Late last year I spent a couple of days rolling up and down the freeway between my quiet, vanilla flavoured hilltop suburb, and The Wood, aka Woodridge, which is more of a Hilltop Hoods suburb. Indeed I was hanging out with a couple of rappers Mad Mike and Junior Finau, subjects of an SBS doco going to air on 26 Jan.
I don't do a lot of this kind of work these days, mostly because I can't escape the gravity well of Planet Parenthood. Even the few days I spent in the Wood were a challenge to fit in with everyone else's end of term schedule.
Still, I'm very glad to have had the opportunity. Columns and blogs they come and go, but this sort of work can resonate for a long time. It was a rare privlege to meet the artists too. Something else I don't do as much of these days.
Junior’s parents were forever reminding him of the sacrifices they had made to get the family to Australia, of the opportunities and future that awaited him now he was here.
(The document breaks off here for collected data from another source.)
DFT results

pair of neutral F and W atoms in vacuum, most stable electronic state found, plus sign indicates excess positive charge on the W side | scalar-relativistic r2SCAN | dipole moment (1.1 Å apart): -2.66 D | dipole moment (1.2 Å apart): -1.89 D | dipole moment (1.3 Å apart): -1.25 D | dipole moment (1.4 Å apart): -0.69 D | dipole moment (1.5 Å apart): -0.48 D | dipole moment (1.6 Å apart): -0.04 D
gaseous Mg2(dmamp)2(acac)2, from the crystal with space group P-1, 1 formula unit per primitive cell | rev-vdW-DF2 | dipole moment: 0.00 D | lowest harmonic wavenumber: 12 cm-1 | mean Mg-O bond length: 1.994 Å | mean Mg-N bond length: 2.253 Å | mean bridged Mg-Mg distance: 3.036 Å
gaseous [Cd(OEt)2]2 | PBE0-D3(BJ) | dipole moment: 0.03 D | HOMO energy: -6.72 eV | theoretical HOMO-LUMO gap: 5.38 eV | zero-point energy: 730.7 kJ/mol | standard entropy at 298 K: 681 J/(mol K) | harmonic wavenumber of the strongest infrared band: 1155 cm-1
gaseous CH3CH(CH3)NCHCH3 | PBE0-D3(BJ) | dipole moment: 1.44 D | HOMO energy: -7.17 eV | theoretical HOMO-LUMO gap: 7.05 eV | zero-point energy: 401.3 kJ/mol | standard entropy at 298 K: 352 J/(mol K)
gaseous [Y(vinyl)3]2 | PBE0-D3(BJ) | dipole moment: 0.55 D | HOMO energy: -6.47 eV | theoretical HOMO-LUMO gap: 4.97 eV | zero-point energy: 643.0 kJ/mol | standard entropy at 298 K: 639 J/(mol K) | harmonic wavenumber of the strongest infrared band: 488 cm-1
pair of neutral Ar and Ag atoms in vacuum, most stable electronic state found, plus sign indicates excess positive charge on the Ag side | scalar-relativistic r2SCAN | dipole moment (1.2 Å apart): -1.03 D | dipole moment (1.3 Å apart): -1.46 D | dipole moment (1.4 Å apart): -1.86 D | dipole moment (1.5 Å apart): -2.22 D | dipole moment (1.6 Å apart): -2.50 D | dipole moment (1.8 Å apart): -2.80 D
gaseous V(CH3)Cl3 | ωB97X-D3(BJ) | dipole moment: 1.87 D
gaseous Ga(C2H5)2I | ωB97X-D3(BJ) | dipole moment: 2.81 D
gaseous Fe(CO)4(PEt3) | PBE0-D3(BJ) | dipole moment: 5.48 D | HOMO energy: -6.38 eV | theoretical HOMO-LUMO gap: 5.89 eV | zero-point energy: 622.4 kJ/mol | standard entropy at 298 K: 597 J/(mol K) | harmonic wavenumber of the strongest infrared band: 2043 cm-1
pair of neutral Ni and Os atoms in vacuum, most stable electronic state found, plus sign indicates excess positive charge on the Os side | scalar-relativistic r2SCAN | dipole moment (0.35 Å apart): -2.66 D | dipole moment (0.4 Å apart): 0.73 D | dipole moment (0.45 Å apart): 1.91 D | dipole moment (0.5 Å apart): 2.96 D | dipole moment (0.6 Å apart): 0.71 D | dipole moment (0.7 Å apart): 1.40 D
gaseous As(tBu)Cl2 | PBE0-D3(BJ) | dipole moment: 3.03 D | HOMO energy: -7.37 eV | theoretical HOMO-LUMO gap: 6.08 eV | zero-point energy: 326.3 kJ/mol | standard entropy at 298 K: 413 J/(mol K) | harmonic wavenumber of the strongest infrared band: 379 cm-1
gaseous SnMe3(CH2SiMe3), name: trimethyl(trimethylsilylmethyl)tin | ωB97M-V without VV10//ωB97X-D3(BJ) | dipole moment: 0.15 D
pair of neutral Kr and Sb atoms in vacuum, most stable electronic state found, plus sign indicates excess positive charge on the Sb side | scalar-relativistic r2SCAN | dipole moment (3.5 Å apart): -0.43 D | dipole moment (3.75 Å apart): -0.25 D
gaseous AlH3(AsH3), name: (arsine)trihydridoaluminium | ωB97M-V without VV10//ωB97X-D3(BJ) | dipole moment: 3.80 D
gaseous CH3CH2SiH2SiH3 | ωB97X-D3(BJ) | dipole moment: 1.01 D
pair of neutral Se and In atoms in vacuum, most stable electronic state found, plus sign indicates excess positive charge on the In side | scalar-relativistic r2SCAN (remark: the basis may hold a barely bound electron too tightly) | dipole moment (0.4 Å apart): -2.36 D
pair of neutral V and I atoms in vacuum, most stable electronic state found, plus sign indicates excess positive charge on the I side | scalar-relativistic r2SCAN | dipole moment (0.7 Å apart): -4.03 D | dipole moment (0.8 Å apart): -2.75 D | dipole moment (0.9 Å apart): -2.07 D | dipole moment (1 Å apart): -1.03 D | dipole moment (1.1 Å apart): 0.06 D | dipole moment (1.2 Å apart): -0.23 D
an isolated pair of neutral He and B atoms, lowest electronic state found, positive if the B end is positive | scalar-relativistic r2SCAN | dipole moment (0.05 Å apart): 0.02 D | dipole moment (0.07 Å apart): 0.07 D | dipole moment (0.1 Å apart): 0.33 D | dipole moment (0.125 Å apart): -0.46 D | dipole moment (0.15 Å apart): -0.65 D | dipole moment (0.2 Å apart): -1.05 D
gaseous Si(OMe)3(OtBu) | PBE0-D3(BJ) | dipole moment: 0.43 D | HOMO energy: -7.99 eV | theoretical HOMO-LUMO gap: 7.80 eV | zero-point energy: 671.9 kJ/mol | standard entropy at 298 K: 550 J/(mol K) | harmonic wavenumber of the strongest infrared band: 1149 cm-1
gaseous ReO2F, name: fluorodioxorhenium | ωB97M-V without VV10//ωB97X-D3(BJ) | dipole moment: 1.30 D
pair of neutral Kr and Pt atoms in vacuum, most stable electronic state found, plus sign indicates excess positive charge on the Pt side | scalar-relativistic r2SCAN | dipole moment (1.4 Å apart): 0.92 D | dipole moment (1.5 Å apart): 0.74 D | dipole moment (1.6 Å apart): 0.47 D | dipole moment (1.8 Å apart): -0.14 D | dipole moment (2 Å apart): -0.67 D | dipole moment (2.2 Å apart): -1.01 D
gaseous HfCl3(OSiH3) | PBE0-D3(BJ) | dipole moment: 1.93 D | HOMO energy: -9.39 eV | theoretical HOMO-LUMO gap: 7.87 eV | zero-point energy: 85.8 kJ/mol | standard entropy at 298 K: 433 J/(mol K) | harmonic wavenumber of the strongest infrared band: 953 cm-1
gaseous MoO(OMe)2, name: dimethoxooxomolybdenum | ωB97M-V without VV10//ωB97X-D3(BJ) (remark: a ground state's spin is unsure) | dipole moment: 3.97 D
gaseous CH3CN | PBE0-D3(BJ) | dipole moment: 4.05 D | HOMO energy: -9.49 eV | theoretical HOMO-LUMO gap: 9.10 eV | zero-point energy: 119.2 kJ/mol | standard entropy at 298 K: 242 J/(mol K)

He repaid them early, with a 10-day suspension from school for fighting in the car park. He explains that he was protecting his cousin and his rep. Yes. He understands it was dumb.
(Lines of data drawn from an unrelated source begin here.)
an O vacancy near the interface of amorphous HfO2 on amorphous SiO2, 2.0 Å into the amorphous HfO2 from interface 1, total charge 0, reaction: among the atoms of the O vacancy + H2, a step that breaks Hf-H, Hf-O, Hf-H, Hf-O, Hf-O and Hf-H and forms Hf-O, Hf-H, Hf-O, Hf-O, Hf-O, Hf-O, Hf-H, Hf-H and O-Si; HISS (remark: one path at one site in one model; may include a change elsewhere in the stack; not checked against measurements); energy of the final state relative to the neutral site alone and H2 in the gas -0.92 eV
a regular Si-O bond near the interface of amorphous ZrO2 on amorphous SiO2, 1.4 Å into the amorphous SiO2 from interface 1, total charge 0, reaction: Si-O + H2 → Si-H + H-O; r²SCAN (remark: one path at one site in one model; the products have a lower arrangement; not checked against measurements); energy of the final state relative to the neutral site alone and H2 in the gas 2.96 eV
near-interface oxygen vacancy in a-HfO<sub>2</sub>/a-InGaZn<sub>4</sub>O<sub>7</sub>, 1.8 Å into the amorphous InGaZn4O7 from interface 1, total charge 0, reaction: the O vacancy + H2 → 2 H on its cations; RPBE (remark: one path at one site in one model; not checked against measurements); energy of the final state relative to the neutral site alone and H2 in the gas 1.40 eV
near-interface oxygen vacancy in a-Al<sub>2</sub>O<sub>3</sub>/a-InGaZn<sub>4</sub>O<sub>7</sub>, 5.1 Å into the amorphous Al2O3 from interface 2, total charge 0, reaction: the O vacancy + H2 → 2 H on its cations; RPBE (remark: one path at one site in one model; not checked against measurements); energy of the final state relative to the neutral site alone and H2 in the gas -0.32 eV
O vacancy near the o-Hf<sub>0.5</sub>Zr<sub>0.5</sub>O<sub>2</sub>(100)/a-SiO<sub>2</sub> interface, 0.7 Å into the orthorhombic Hf0.5Zr0.5O2 from interface 1, total charge 0, reaction: the O vacancy + H2 → 2 H on its cations; RPBE (remark: one path at one site in one model; the H2 is bound to the site; not checked against measurements); energy of the final state relative to the neutral site alone and H2 in the gas -0.84 eV
regular Si-O bond near the a-SiO<sub>2</sub>/a-InGaZnO<sub>4</sub> interface, 0.1 Å into the amorphous InGaZnO4 from interface 2, total charge 0, reaction: Si-O + H2 → Si-H + H-O; r2SCAN+rVV10 (remark: one path at one site in one model; an end point may not be fully relaxed; the path dips below its end; the products have a lower arrangement; not checked against measurements); energy of the final state relative to the neutral site alone and H2 in the gas 1.42 eV
a regular Al-O bond near the interface of amorphous Al2O3 on amorphous InGa3Zn2O8, 1.9 Å into the amorphous Al2O3 from interface 1, total charge 0, reaction: Al-O + H2 → Al-H + H-O; RPBE (remark: one path at one site in one model; the bonds that change differ from those named; the end is hardly a minimum; not checked against measurements); energy of the final state relative to the neutral site alone and H2 in the gas 2.97 eV
near-interface oxygen vacancy in a-HfO<sub>2</sub>/a-InGa<sub>3</sub>Zn<sub>2</sub>O<sub>8</sub>, 5.5 Å into the amorphous HfO2 from interface 2, total charge 0, reaction: the O vacancy + H2 → 2 H on its cations; r2SCAN+rVV10 (remark: one path at one site in one model; the H2 is bound to the site; may include a change elsewhere in the stack; not checked against measurements); energy of the final state relative to the neutral site alone and H2 in the gas -1.48 eV
a regular In-O bond near the interface of amorphous Al2O3 on amorphous In3GaZn2O8, 3.3 Å into the amorphous In3GaZn2O8 from interface 2, total charge 0, reaction: In-O + H2 → In-H + H-O; r2SCAN+rVV10 (remark: one path at one site in one model; the bonds that change differ from those named; an end point may not be fully relaxed; the path dips below its end; not checked against measurements); energy of the final state relative to the neutral site alone and H2 in the gas 0.43 eV
near-interface oxygen vacancy in a-HfO<sub>2</sub>/a-In<sub>2</sub>O<sub>3</sub>, 5.4 Å into the amorphous HfO2 from interface 1, total charge 0, reaction: the O vacancy + H2 → 2 H on its cations; r2SCAN+rVV10 (remark: one path at one site in one model; may include a change elsewhere in the stack; not checked against measurements); energy of the final state relative to the neutral site alone and H2 in the gas -1.34 eV
oxygen vacancy close to the interface between amorphous Al<sub>2</sub>O<sub>3</sub> and (-201) β-Ga<sub>2</sub>O<sub>3</sub>, 3.3 Å into the β-Ga2O3 from interface 1, total charge 0, reaction: the O vacancy + H2 → 2 H on its cations; RPBE (remark: one path at one site in one model; not checked against measurements); energy of the final state relative to the neutral site alone and H2 in the gas 1.39 eV
V_O near the interface of Al<sub>2</sub>O<sub>3</sub> with cation-terminated In<sub>0.5</sub>Ga<sub>0.5</sub>As(001), 0.1 Å into the In0.5Ga0.5As from interface 1, the upper cation-terminated (001) face of In0.5Ga0.5As against Al2O3, total charge 0, reaction: the O vacancy + H2 → 2 H on its cations; r²SCAN (remark: one path at one site in one model; an end point may not be fully relaxed; the path dips below its end; not checked against measurements); energy of the final state relative to the neutral site alone and H2 in the gas 1.17 eV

During the interview to talk his way back into school, he told the deputy principal he was going to be school captain. Everyone laughed at him, but he turned that back on them in his final year, when he was duly elected to the position.
He heard the same laughter a few years later in court, during those wild years, when he was explaining to judge why he should go free after he’d been pursued through the city by helicopters and police dogs.
He’d gone to Southbank looking for a fight. Some homies had told him some other homies, who’d done this thing, that disrespected the other thing, they were in the city, in the tourist and entertainment precinct. Payback time. Junior was up for that, but the cops had his number. And they had helicopters and dogs. Junior’s backup was missing in action. He laughs it off, now that he can.
“People be like, ‘yeah, you a legend, bro, I got your back, I got your back for life, bro’. And I’m looking around thinking, ‘well, where the fuck are you now?’.